But gone are the days of bacon being used solely as a product for home uses in subsistence farming.
Food blogger Elie Ayrouth told Time magazine that the initial boost in the popularity of bacon in the past ten years could be attributed to Internet publicity. Now, whole websites dedicated to the art of cooking bacon and crafting bacon-infused dishes populate the Internet. Bacon has become so popular that food competitions even have a separate category for the salty slices of meat. This past year, the winner of the World Food Championships – bacon category – took home $10,000 for his interpretation of the perfect bacon dish.

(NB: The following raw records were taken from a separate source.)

## Sr₂YLaIr in P4/mmm
r²SCAN results
density of states within about 0.2 eV of the Fermi level: 0.962 states/eV per atom
Drude plasma energy (mean over directions): 2.547 eV
Drude plasma energy (in the basal plane): 2.575 eV
Drude plasma energy (along c): 2.490 eV
resistivity times mean free path, ρλ (mean over directions): 29.74 10⁻¹⁶ Ω m²
resistivity times mean free path, ρλ (in the basal plane): 29.57 10⁻¹⁶ Ω m²

## Zn2N in Pnnm
DFT-LDA results
density of states within about 0.2 eV of the Fermi level: 0.347 states/eV per atom

## Au2CdPbS2Se2 in Fmm2, on the lattice of Ag2CdPbS2Se2
r2SCAN+D3(BJ) results
density of states within about 0.2 eV of the Fermi level: 0.387 states/eV per atom

## Sr₂Fe₂OS₂Cl₂ in I4/mmm, uniaxially strained by +2% along [001]
optB86b-vdW results
density of states within about 0.2 eV of the Fermi level: 0.392 states/eV per atom
spin polarisation near the Fermi level: -79.83 %
largest spin moment on one atom: 3.465 μB

## CoVO₃ in R3̄
SCAN+rVV10 results
density of states within about 0.2 eV of the Fermi level: 0.844 states/eV per atom
spin polarisation near the Fermi level: -17.40 %
largest spin moment on one atom: 1.624 μB

## TaIr₂Ga in I4/mmm
GGA-PBEsol results
density of states within about 0.2 eV of the Fermi level: 0.274 states/eV per atom
mean Fermi velocity: 4.072 10⁵ m/s
shear modulus (Hill average): 88.65 GPa
Young's modulus (Hill average): 240.5 GPa
elastic constant C11: 343.5 GPa
elastic constant C12: 266.8 GPa

## Sc2PdAl6 in P-3m1, on the lattice of Y2PdAl6
GGA-PBEsol results
density of states within about 0.2 eV of the Fermi level: 0.515 states/eV per atom

## WGe₂ in I4/mmm, uniaxially strained by -1% along [110]
optB88-vdW results
density of states within about 0.2 eV of the Fermi level: 0.326 states/eV per atom
mean Fermi velocity: 4.567 10⁵ m/s
energy relative to the unstrained cell: 1.620 meV/atom
uniaxial stress, positive in tension: -3.375 GPa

But some culinary aficionados think bacon has become an overdone trend. Some say bacon has seen its peak in popularity, no longer has the appeal that it used to and will decrease in popularity moving forward.
Ayrouth disagreed in her Time interview saying, “While there will always be hot foods of the moment … the lingering difference is that bacon is a stand-alone product which makes it a much more evergreen topic.”
Bacon can be found at fair grounds and three star Michelin restaurants. The versatility of bacon contributes to its popularity and allows it to flourish while other food trends come and go.
Pamela Johnson from the National Pork Board said facts are disproving the idea that bacon is simply another food trend. “Bacon is really the go-to meat and a favorite,” Johnson said. “We are seeing a steady to increasing demand for bacon.”
Over the last few years, bacon has transformed into “an every meal type of ingredient,” Johnson said, adding that this is the reason bacon has become a staple and has proved itself more than just a hot trend.
Johnson added that bacon production will increase 3 to 5 percent in the next couple of years to keep up with the growing demand. It continues to be a theme for new cookbooks and is now a staple ingredient in many kitchens.
Bacon has become widely accepted since its first appearance in Saxon diets because of its diversity and availability. While unusual items like bacon lip balm and bath soap may decline in popularity, salty strips of bacon will continue to grace fried bacon-on-a-stick stands at the county fair and exclusive ritzy restaurant menus for years to come.